- Assigned task: From the records below, pull each line that has "neutral".

------ Provided records

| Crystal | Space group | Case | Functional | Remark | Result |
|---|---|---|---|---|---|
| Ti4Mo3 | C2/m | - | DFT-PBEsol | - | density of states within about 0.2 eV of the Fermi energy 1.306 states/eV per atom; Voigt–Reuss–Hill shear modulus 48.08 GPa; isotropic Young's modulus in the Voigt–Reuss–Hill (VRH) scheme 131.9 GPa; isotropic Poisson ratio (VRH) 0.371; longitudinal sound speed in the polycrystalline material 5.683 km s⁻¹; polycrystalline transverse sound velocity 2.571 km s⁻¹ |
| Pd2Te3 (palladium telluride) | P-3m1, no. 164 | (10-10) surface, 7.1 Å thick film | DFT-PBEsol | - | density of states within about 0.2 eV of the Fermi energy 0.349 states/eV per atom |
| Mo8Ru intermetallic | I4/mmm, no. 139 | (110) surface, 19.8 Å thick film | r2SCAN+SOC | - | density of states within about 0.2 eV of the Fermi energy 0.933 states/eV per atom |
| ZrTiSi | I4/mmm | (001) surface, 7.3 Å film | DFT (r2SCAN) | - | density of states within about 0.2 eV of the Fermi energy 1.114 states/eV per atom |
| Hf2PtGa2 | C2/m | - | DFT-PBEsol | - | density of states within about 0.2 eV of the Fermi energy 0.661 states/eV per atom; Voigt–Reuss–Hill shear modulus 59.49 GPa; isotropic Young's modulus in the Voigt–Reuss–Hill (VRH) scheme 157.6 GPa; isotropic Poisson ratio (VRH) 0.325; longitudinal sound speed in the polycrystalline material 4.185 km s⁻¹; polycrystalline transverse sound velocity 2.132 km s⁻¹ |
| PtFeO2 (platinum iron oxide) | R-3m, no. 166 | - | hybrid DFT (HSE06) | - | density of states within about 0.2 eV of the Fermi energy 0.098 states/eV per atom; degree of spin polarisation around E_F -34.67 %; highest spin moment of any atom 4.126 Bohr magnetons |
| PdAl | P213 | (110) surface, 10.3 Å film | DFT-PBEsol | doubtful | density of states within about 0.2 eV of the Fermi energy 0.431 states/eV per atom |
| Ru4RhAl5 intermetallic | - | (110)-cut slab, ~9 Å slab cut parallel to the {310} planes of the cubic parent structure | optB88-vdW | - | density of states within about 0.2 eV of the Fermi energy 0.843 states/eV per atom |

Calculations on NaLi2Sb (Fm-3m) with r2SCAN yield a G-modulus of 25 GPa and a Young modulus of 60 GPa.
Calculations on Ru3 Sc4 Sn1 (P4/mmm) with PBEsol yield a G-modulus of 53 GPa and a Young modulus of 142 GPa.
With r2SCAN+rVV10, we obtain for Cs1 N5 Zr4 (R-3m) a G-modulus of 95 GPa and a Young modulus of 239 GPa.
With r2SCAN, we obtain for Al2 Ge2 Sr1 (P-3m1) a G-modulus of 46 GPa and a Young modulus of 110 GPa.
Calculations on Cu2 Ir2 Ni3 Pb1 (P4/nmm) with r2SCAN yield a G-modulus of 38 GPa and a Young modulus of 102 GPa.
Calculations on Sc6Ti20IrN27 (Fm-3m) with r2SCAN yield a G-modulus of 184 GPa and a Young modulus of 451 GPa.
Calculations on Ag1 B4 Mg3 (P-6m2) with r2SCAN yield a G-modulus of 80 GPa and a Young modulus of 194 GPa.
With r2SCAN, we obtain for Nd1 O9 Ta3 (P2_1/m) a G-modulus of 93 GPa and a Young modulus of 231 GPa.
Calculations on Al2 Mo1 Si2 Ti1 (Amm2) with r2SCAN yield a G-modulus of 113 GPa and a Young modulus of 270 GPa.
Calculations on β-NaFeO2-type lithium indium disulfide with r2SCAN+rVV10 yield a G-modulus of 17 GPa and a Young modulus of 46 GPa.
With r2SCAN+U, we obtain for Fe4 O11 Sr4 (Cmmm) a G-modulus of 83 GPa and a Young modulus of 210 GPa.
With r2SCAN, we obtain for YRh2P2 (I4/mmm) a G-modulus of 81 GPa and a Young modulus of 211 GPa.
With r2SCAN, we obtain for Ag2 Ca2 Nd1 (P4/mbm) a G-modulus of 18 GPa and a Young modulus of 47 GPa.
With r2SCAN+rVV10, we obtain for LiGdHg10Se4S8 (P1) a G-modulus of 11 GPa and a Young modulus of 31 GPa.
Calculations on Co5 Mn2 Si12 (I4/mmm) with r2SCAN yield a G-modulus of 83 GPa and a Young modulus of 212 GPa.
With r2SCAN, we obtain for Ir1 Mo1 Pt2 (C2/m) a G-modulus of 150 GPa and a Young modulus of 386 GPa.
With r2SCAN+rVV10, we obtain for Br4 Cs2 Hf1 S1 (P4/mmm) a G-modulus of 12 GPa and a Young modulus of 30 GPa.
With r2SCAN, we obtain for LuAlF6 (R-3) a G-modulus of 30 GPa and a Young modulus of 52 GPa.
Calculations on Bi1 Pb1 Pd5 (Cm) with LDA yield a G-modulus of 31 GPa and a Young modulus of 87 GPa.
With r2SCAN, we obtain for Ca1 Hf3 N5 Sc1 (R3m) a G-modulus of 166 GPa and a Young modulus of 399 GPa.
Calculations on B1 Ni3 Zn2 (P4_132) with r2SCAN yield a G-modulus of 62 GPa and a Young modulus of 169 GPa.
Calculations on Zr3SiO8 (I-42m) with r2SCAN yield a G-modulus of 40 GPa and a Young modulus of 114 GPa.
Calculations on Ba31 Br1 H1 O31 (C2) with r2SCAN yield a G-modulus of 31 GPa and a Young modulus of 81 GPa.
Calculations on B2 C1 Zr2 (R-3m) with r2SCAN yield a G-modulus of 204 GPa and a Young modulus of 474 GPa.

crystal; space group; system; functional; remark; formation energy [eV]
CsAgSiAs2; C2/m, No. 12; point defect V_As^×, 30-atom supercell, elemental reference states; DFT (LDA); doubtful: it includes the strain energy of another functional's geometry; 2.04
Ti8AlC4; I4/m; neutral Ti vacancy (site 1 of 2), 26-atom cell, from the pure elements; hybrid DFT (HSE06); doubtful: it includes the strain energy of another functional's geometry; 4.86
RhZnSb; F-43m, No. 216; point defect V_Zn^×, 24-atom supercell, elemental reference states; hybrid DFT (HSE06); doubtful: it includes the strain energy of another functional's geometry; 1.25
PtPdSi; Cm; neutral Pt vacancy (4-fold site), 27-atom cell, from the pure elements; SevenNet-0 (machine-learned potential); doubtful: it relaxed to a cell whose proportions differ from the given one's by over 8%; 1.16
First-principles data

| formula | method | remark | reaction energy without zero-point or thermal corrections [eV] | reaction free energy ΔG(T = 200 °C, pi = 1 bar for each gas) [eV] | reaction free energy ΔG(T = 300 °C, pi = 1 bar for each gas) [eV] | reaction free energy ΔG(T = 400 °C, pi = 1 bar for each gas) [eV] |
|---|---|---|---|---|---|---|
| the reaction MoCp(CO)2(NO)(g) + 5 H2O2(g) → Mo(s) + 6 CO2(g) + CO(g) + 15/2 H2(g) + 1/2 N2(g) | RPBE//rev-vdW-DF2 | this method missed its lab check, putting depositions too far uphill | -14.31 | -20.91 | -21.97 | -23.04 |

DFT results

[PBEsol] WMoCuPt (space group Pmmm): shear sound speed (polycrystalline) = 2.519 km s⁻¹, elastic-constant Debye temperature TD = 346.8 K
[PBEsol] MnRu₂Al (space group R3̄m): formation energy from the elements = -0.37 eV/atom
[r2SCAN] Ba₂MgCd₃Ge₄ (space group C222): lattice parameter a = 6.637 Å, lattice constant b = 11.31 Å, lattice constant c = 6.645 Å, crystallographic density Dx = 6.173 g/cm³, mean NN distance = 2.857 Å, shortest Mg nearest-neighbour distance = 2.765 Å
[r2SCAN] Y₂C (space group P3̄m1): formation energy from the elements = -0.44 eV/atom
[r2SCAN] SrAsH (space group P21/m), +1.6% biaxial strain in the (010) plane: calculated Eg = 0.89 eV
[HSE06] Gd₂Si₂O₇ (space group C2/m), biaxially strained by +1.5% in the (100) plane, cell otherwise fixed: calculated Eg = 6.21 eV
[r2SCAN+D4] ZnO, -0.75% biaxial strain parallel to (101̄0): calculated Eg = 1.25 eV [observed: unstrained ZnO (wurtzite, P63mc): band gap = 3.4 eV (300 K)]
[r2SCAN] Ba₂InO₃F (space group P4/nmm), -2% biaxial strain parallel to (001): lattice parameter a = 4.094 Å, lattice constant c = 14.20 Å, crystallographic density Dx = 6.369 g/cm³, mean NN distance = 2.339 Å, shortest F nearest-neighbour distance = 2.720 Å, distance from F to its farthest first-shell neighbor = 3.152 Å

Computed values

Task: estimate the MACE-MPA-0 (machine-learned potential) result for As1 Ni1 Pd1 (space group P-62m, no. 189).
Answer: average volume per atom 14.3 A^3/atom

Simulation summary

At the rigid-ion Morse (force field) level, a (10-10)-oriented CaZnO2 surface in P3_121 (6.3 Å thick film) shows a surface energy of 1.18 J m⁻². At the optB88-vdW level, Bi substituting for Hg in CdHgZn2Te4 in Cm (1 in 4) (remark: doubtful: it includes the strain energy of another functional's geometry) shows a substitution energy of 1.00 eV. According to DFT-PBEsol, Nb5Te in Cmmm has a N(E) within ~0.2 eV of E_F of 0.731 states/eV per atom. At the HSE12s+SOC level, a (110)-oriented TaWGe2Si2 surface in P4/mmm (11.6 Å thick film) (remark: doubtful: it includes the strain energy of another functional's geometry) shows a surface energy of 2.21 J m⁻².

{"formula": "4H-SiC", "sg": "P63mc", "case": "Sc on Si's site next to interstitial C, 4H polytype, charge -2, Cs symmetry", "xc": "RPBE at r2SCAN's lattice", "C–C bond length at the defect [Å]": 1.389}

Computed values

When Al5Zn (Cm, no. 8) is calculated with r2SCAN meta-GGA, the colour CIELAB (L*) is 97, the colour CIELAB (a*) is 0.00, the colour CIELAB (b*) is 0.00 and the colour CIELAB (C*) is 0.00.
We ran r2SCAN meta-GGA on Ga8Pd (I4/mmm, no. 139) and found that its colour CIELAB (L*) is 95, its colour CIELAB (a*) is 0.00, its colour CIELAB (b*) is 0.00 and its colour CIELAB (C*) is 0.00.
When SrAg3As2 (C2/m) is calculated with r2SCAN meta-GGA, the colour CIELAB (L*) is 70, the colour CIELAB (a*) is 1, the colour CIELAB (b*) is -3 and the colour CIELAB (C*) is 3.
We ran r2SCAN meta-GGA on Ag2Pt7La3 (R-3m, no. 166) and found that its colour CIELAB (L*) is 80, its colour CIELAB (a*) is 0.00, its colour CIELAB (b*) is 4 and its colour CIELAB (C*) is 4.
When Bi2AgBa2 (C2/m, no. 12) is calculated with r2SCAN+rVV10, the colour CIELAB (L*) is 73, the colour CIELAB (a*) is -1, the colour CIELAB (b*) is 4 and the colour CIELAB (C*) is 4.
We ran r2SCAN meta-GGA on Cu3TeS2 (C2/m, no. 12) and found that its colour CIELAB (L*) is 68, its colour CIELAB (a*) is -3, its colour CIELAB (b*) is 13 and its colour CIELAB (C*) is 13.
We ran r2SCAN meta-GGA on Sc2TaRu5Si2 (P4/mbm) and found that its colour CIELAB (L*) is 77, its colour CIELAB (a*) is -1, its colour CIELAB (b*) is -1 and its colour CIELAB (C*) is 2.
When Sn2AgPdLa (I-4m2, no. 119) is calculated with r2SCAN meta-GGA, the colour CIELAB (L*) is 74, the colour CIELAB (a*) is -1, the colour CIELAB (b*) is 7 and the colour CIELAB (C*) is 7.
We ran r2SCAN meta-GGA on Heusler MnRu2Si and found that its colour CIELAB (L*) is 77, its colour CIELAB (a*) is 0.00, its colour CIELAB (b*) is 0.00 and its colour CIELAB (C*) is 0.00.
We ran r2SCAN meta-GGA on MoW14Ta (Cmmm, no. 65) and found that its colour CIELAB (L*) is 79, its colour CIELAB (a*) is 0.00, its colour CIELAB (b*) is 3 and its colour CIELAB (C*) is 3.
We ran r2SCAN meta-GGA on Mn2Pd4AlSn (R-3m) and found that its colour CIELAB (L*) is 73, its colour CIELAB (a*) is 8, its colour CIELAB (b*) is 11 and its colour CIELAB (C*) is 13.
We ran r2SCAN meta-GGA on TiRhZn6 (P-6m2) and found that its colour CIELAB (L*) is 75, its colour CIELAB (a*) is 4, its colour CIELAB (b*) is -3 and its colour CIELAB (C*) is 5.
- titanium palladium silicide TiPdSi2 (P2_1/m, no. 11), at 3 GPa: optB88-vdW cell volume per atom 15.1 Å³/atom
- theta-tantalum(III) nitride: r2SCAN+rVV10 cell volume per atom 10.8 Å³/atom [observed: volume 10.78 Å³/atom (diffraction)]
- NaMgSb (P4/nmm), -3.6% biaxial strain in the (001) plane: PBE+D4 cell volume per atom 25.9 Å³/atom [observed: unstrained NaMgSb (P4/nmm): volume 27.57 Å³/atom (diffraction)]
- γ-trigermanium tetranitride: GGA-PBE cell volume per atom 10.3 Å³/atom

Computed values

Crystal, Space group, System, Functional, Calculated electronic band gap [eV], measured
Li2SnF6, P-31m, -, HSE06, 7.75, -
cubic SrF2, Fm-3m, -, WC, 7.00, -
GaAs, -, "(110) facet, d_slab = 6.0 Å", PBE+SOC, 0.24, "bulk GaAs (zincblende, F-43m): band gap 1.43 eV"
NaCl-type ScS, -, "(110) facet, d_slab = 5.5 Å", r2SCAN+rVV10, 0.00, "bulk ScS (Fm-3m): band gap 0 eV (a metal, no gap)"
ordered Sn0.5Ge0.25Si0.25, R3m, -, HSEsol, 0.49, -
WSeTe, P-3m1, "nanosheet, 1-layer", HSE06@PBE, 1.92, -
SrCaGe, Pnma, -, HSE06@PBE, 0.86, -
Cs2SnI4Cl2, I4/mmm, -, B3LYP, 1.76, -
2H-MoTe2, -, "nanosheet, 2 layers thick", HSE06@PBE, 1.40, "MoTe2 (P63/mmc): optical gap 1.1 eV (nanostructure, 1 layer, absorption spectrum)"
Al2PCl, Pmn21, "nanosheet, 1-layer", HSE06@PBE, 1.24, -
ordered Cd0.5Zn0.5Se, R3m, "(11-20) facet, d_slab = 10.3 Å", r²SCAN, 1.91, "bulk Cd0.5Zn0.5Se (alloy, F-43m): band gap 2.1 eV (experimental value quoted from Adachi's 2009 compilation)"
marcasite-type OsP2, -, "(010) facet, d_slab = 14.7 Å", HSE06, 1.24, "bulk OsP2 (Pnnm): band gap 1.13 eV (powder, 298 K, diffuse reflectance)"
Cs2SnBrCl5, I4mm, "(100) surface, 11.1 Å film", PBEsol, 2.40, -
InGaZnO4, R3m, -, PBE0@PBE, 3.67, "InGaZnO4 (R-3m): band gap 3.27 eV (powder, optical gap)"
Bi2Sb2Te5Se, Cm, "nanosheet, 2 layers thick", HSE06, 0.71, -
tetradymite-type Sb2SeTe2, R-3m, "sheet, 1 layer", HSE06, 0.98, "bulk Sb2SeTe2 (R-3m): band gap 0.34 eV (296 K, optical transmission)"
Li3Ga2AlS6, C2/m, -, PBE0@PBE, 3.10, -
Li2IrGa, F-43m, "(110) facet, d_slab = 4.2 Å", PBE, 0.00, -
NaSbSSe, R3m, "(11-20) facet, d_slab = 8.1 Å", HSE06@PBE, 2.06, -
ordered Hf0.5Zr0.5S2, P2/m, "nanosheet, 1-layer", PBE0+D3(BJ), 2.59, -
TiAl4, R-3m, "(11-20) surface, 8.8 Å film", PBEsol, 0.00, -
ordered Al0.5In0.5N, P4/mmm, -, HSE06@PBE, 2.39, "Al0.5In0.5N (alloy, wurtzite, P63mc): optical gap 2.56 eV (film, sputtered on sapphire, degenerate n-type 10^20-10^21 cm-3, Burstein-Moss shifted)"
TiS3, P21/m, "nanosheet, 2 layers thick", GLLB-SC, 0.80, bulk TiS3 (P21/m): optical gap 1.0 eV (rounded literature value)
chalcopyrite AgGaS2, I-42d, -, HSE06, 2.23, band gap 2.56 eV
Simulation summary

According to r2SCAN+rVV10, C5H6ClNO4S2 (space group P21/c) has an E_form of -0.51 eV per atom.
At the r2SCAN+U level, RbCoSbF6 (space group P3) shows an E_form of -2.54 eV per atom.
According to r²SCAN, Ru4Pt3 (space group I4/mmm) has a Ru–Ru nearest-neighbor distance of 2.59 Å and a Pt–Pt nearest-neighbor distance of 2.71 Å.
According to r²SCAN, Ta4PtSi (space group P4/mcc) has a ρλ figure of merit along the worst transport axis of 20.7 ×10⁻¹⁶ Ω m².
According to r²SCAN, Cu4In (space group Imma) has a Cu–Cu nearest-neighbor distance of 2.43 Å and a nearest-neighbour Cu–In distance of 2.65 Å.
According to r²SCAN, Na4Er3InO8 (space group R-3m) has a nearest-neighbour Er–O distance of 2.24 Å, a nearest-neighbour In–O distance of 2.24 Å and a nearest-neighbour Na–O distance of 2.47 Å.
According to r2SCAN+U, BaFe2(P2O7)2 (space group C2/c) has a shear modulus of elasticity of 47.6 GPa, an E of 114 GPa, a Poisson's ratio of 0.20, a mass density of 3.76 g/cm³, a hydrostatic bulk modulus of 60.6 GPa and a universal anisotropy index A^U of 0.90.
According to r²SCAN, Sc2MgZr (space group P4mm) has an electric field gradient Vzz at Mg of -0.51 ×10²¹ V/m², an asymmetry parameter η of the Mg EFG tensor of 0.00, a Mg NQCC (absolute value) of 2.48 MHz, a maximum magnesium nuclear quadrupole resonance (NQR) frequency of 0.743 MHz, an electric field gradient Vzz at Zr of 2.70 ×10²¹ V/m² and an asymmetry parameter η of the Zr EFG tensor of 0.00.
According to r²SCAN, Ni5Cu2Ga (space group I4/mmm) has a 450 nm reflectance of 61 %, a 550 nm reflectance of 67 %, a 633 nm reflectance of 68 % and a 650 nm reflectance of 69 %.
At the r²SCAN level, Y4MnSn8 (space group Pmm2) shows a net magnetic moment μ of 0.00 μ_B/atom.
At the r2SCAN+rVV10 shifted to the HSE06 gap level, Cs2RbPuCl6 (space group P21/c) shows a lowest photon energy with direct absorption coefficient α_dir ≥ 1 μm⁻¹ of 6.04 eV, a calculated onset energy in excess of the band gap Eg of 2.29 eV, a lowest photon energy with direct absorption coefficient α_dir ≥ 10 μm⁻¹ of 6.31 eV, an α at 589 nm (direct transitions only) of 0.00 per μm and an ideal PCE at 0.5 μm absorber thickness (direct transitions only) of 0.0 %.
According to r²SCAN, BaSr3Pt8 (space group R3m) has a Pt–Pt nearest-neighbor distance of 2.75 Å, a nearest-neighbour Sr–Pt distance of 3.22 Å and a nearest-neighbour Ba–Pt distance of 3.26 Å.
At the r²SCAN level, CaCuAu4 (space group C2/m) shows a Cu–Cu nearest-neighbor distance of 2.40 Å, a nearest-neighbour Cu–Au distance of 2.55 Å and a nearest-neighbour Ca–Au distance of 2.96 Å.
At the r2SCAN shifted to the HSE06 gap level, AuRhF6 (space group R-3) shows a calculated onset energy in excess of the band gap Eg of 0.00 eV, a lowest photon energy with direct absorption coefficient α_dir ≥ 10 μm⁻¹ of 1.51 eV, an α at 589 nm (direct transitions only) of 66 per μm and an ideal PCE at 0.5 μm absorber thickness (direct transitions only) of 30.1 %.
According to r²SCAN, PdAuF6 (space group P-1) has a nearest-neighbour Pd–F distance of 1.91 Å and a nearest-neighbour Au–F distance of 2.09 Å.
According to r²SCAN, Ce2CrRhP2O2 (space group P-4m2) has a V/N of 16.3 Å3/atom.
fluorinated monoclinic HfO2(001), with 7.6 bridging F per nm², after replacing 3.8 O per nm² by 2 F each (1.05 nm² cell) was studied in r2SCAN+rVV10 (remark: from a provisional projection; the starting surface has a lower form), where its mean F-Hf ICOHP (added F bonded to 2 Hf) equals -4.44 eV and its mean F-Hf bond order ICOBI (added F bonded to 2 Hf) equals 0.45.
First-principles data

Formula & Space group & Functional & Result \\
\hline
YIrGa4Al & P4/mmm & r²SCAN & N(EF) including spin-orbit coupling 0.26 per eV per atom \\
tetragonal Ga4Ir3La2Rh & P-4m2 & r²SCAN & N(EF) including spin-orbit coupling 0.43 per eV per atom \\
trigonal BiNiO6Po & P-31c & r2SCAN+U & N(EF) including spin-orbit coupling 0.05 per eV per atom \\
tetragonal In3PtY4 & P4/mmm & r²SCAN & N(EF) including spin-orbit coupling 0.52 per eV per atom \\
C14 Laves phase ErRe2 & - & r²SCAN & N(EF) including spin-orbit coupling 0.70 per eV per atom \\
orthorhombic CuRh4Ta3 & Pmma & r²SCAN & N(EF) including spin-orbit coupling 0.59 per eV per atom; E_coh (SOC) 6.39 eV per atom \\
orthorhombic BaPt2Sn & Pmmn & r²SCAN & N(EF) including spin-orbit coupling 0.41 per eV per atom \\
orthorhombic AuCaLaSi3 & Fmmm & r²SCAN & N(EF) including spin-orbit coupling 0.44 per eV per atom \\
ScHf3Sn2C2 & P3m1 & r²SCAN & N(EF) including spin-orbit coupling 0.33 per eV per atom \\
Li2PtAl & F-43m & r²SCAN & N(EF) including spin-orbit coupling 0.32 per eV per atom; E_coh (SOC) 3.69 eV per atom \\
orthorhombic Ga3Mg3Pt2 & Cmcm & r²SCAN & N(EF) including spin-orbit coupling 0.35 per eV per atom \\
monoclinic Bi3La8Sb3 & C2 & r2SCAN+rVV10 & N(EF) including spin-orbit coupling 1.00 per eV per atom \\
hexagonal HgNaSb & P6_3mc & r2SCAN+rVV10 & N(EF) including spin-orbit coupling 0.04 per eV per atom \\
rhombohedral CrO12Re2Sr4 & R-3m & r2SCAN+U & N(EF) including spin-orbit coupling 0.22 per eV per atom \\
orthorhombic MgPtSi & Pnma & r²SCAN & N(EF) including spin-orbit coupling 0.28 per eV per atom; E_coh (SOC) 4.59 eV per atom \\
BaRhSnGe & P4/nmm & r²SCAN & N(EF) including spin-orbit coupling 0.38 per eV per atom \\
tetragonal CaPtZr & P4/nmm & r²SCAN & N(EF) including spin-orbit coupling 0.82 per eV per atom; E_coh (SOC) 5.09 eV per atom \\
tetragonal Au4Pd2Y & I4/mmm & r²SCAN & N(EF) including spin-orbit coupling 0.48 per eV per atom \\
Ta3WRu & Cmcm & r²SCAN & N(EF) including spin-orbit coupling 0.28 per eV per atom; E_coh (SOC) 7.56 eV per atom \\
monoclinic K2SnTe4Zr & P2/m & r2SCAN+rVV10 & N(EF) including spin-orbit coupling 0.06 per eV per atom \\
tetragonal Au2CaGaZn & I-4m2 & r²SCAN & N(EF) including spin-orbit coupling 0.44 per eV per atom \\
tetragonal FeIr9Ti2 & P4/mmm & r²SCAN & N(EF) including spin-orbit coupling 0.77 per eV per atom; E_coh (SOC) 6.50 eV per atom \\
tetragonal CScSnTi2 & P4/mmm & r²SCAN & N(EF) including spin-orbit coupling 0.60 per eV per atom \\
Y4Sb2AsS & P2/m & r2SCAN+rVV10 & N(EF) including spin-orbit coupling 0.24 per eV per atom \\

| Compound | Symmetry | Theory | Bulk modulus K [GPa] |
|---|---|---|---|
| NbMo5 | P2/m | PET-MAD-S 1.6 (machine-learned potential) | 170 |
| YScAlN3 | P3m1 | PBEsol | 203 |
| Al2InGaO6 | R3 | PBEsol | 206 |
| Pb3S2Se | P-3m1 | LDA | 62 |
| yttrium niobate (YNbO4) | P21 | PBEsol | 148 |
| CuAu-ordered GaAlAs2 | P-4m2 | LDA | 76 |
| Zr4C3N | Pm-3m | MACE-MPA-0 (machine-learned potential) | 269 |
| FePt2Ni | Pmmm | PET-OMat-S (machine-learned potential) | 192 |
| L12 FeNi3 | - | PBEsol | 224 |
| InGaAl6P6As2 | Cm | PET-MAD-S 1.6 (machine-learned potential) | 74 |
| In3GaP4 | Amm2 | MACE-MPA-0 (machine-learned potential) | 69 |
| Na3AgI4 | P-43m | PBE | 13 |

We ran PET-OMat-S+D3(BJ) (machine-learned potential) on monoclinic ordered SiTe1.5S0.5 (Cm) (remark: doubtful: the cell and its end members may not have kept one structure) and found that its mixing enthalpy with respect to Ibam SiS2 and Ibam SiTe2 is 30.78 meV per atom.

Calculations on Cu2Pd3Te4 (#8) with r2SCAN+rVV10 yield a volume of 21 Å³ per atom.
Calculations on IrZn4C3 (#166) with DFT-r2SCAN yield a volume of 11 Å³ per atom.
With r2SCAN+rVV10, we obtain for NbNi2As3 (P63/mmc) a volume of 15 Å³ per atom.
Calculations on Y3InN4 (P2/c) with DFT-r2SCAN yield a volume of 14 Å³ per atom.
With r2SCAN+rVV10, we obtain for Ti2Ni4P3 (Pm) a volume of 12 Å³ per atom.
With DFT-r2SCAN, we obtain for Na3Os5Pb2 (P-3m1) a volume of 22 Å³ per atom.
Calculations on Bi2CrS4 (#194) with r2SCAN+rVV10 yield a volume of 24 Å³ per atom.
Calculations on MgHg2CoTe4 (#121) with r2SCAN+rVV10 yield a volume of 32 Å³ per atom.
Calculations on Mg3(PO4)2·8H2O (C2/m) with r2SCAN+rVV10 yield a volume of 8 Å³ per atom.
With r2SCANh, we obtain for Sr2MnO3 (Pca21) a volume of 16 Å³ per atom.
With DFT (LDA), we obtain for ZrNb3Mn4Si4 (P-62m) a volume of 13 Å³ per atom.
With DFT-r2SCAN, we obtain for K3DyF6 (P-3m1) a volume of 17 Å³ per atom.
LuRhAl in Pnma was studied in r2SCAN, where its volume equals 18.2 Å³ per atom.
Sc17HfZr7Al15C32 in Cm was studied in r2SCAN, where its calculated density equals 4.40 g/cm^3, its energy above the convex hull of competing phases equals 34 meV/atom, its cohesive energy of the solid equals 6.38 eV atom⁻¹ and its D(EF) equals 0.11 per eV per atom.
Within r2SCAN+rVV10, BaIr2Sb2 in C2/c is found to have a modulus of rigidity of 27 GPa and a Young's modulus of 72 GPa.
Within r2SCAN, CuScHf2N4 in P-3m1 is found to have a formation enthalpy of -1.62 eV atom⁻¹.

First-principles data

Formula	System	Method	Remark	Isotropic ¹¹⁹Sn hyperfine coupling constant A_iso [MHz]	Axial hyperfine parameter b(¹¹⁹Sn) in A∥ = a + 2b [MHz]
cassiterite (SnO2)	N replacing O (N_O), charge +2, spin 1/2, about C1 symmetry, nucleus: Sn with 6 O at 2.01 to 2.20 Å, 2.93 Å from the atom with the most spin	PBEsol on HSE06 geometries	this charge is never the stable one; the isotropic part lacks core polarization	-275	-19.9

------------

- Answer area:
Ti8AlC4; I4/m; neutral Ti vacancy (site 1 of 2), 26-atom cell, from the pure elements; hybrid DFT (HSE06); doubtful: it includes the strain energy of another functional's geometry; 4.86
PtPdSi; Cm; neutral Pt vacancy (4-fold site), 27-atom cell, from the pure elements; SevenNet-0 (machine-learned potential); doubtful: it relaxed to a cell whose proportions differ from the given one's by over 8%; 1.16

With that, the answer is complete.